Pertronix Ignitor ?
Wow BA...that's huge, unless you have an HEI ignition. 40kV won't really support much more than .045" very well. It'll probably run, but it'll be taking every bit of that 40kV to fire all of the plugs, leaving very little overhead in case a wire starts to go bad, or a terminal in the cap burns up.
You don't really see plug gaps that large until you get into newer, high voltage ignition systems. An HEI system puts out 100+kV and has plenty of voltage to fire across that gap.
You don't really see plug gaps that large until you get into newer, high voltage ignition systems. An HEI system puts out 100+kV and has plenty of voltage to fire across that gap.
But I'll completelt remove the pink wire for my new project now and run a new cable to the box.
Kalli
The stock gap is .035, which works fine with the stock coil, which probably puts out ~15kV. If you can up the gap to .040 or .050 by increasing coil voltage, you get slightly more fuel ignited in the chamber, improving combustion efficiency.

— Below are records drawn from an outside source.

Task: estimate the r2SCAN+rVV10 result for K2TiI2Br4 [C2/m].
Answer: average net Bader charge per K atom 0.86 e, average net Bader charge per Ti atom 1.89 e, average net Bader charge per I atom -0.56 e and average net Bader charge per Br atom -0.62 e

Q: What does r2SCAN+rVV10 give for Ag2GaSnTe4 [Fmm2]?
A: The Sn-site Vzz is -2.12 ×10²¹ V/m² and the asymmetry parameter η of the Sn EFG tensor is 0.35.

Task: estimate the DFT-r2SCAN result for GaNb4Sb2 [I4/mcm].
Answer: imaginary part of the dielectric constant due to interband transitions at 0.5 eV 43, imaginary part of the dielectric constant due to interband transitions at 0.75 eV 35, imaginary part of the dielectric constant due to interband transitions at 1 eV 26, imaginary part of the dielectric constant due to interband transitions at 1.25 eV 28, imaginary part of the dielectric constant due to interband transitions at 1.5 eV 29 and imaginary part of the dielectric constant due to interband transitions at 2 eV 24

Q: What does r2SCAN+rVV10 give for Cs2S2TeTi [Cmcm]?
A: The energy above the convex hull is 0.0 meV per atom, the atomisation energy per atom is 4.06 eV atom⁻¹, the mass density is 4.20 g/cm3 and the energy of formation including the spin-orbit interaction is -1.537 eV atom⁻¹.

Q: What does DFT-r2SCAN give for C15 Fe2Pr [Fd-3m]?
A: The ħω_p (intraband, unscreened) is 3.21 eV, the lowest bulk plasmon energy is 13.43 eV, the localised surface plasmon Q factor (−ε1/ε2) for 633 nm light is 0.14, the solar absorptance αs (opaque) is 38 %, the VLT (10 nm film) is 22 % and the average interband dielectric loss factor ε″ over the 800–2500 nm band is 46.

Task: estimate the r2SCAN+rVV10 result for MgGeF4 [C2].
Answer: ∂Eg/∂p -149 meV/GPa, computed derivative of the band gap with respect to ln V 4.14 eV, computed volume deformation potential of the minimum direct band gap 4.14 eV and bulk modulus under hydrostatic loading 27.7 GPa

Q: What does DFT-r2SCAN give for copper germanium selenide [Cc]?
A: The incompressibility is 68 GPa.

Q: What does DFT-r2SCAN give for Zr2TiPt4Sb4 [I-42m]?
A: The E(VB) − E(VB−1) is 0.17 eV.

Q: What does DFT-r2SCAN give for ZrPd [Cmcm]?
A: The CIELAB lightness L* is 77, the CIELAB a* (+ red, − green) is 1, the CIELAB b* is 6 and the CIE 1976 a,b chroma is 7.

Task: estimate the DFT-r2SCAN result for PRhY [I41md].
Answer: dip position in the reflection spectrum 610 nm and reflectivity at the dip wavelength 50 %

Q: What does DFT-HSE06 give for AlKP2Rb2 [Ibam]?
A: The computed lowest direct bandgap is 1.64 eV and the computed electronic band gap Eg with SOC included is 1.64 eV.

Q: What does DFT-r2SCAN give for Ga4La2Sr [Immm]?
A: The mean Sr Bader volume is 20.3 Å³, the mean La Bader volume is 27.4 Å³ and the mean Ga Bader volume is 28.5 Å³.

Task: estimate the r2SCAN+rVV10 result for PdSiSe3 [C2/m].
Answer: elastic constant C11 33.3 GPa, elastic constant C12 10.3 GPa, elastic constant C13 13.1 GPa, elastic constant C22 129 GPa, elastic constant C23 16.7 GPa and elastic constant C33 28.5 GPa

Q: What does DFT-r2SCAN give for heptascandium decachloride [C2/m]?
A: The ratio of bulk modulus to shear modulus is 1.43, the compressional wave velocity is 3.72 km/s, the shear sound velocity is 2.24 km/s, the Debye-averaged speed of sound is 2.48 km/s, the Debye characteristic temperature is 254 K and the minimum lattice thermal conductivity is 0.54 W/m-K.

Task: estimate the DFT-r2SCAN result for AgPt3 [R-3m].
Answer: volume-normalized absorption cross section of a small nanosphere in water (400–700 nm) 15 μm²/μm³ and volume-normalized absorption cross section of a small nanosphere in water (700–1350 nm) 2.7 μm²/μm³

Q: What does DFT-r2SCAN give for Ir5Sc4Zn [P4/mmm]?
A: The incompressibility is 188 GPa.

Task: estimate the DFT-r2SCAN result for EuIn2Rh [Cmcm].
Answer: elastic constant C11 102 GPa, elastic constant C12 50.0 GPa, elastic constant C13 84.3 GPa, elastic constant C22 89.2 GPa, elastic constant C23 45.4 GPa and elastic constant C33 99.0 GPa

Task: estimate the DFT-r2SCAN result for Ta4Mo3Fe [Pmmm].
Answer: Ta 5d orbital occupancy per atom 3.9, occupied Ta 5d band centre relative to EF -2.31 eV, Mo 4d orbital occupancy per atom 5.4, occupied Mo 4d band centre relative to EF -2.17 eV, Fe 3d orbital occupancy per atom 6.8 and occupied Fe 3d band centre relative to EF -2.02 eV

Task: estimate the DFT-r2SCAN result for FeLaRhSi2 [I-4m2].
Answer: incompressibility 110 GPa

Q: What does DFT-r2SCAN give for BiIn2MnS6 [P-1]?
A: The largest local spin moment inside an integration sphere is 3.70 μB.

Task: estimate the r2SCAN + spin-orbit coupling result for Cl4In2Pb [Pbam].
Answer: magnitude of the valence-band spin splitting 0.00 meV, valence-band spin-splitting coefficient α 0.00 eV Å, spin-splitting energy ΔE (CB) 0.00 meV and k-linear conduction-band spin-splitting coefficient 0.00 eV Å

Task: estimate the DFT-HSE06 result for O6PdScSr2 [P21/c].
Answer: computed lowest direct bandgap 0.61 eV

Task: estimate the DFT-r2SCAN result for Np-237 Moessbauer spectrometry of Br6GaNpRb2 [P21/c].
Answer: Np IS vs. NpAl2 29 mm/s

Q: What does r2SCAN+rVV10 give for Sn-119 Moessbauer spectrometry of AsCaSn [P4/nmm]?
A: The δ(Sn) relative to CaSnO3 or SnO2 is 2.30 mm/s, the Sn Mössbauer ΔEQ is 1.08 mm/s, the Sn-site Vzz is -13.1 ×10²¹ V/m² and the asymmetry parameter η of the Sn EFG tensor is 0.00.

You want some overhead to work with as well, though. Just because you have a 40kV coil doesn't mean you want to use all 40kV every time you fire a plug. If you do that, you don't leave anything left over for other problems in the system. As the ignition system wears, plug gaps get wider, plug wire resistance increases, and gaps between the cap and rotor terminals increase, all resulting in higher resistance. There's also an increase in resistance when you increase dynamic compression during acceleration. Higher resistance means you need more voltage to jump a spark across the plug gap, which is where that overhead comes in. I haven't shoved my car on an ignition scope recently so my memory is a little fuzzy, but I want to say my system took about 8kV under no load, jumping up to something like 14kV during snap-throttle.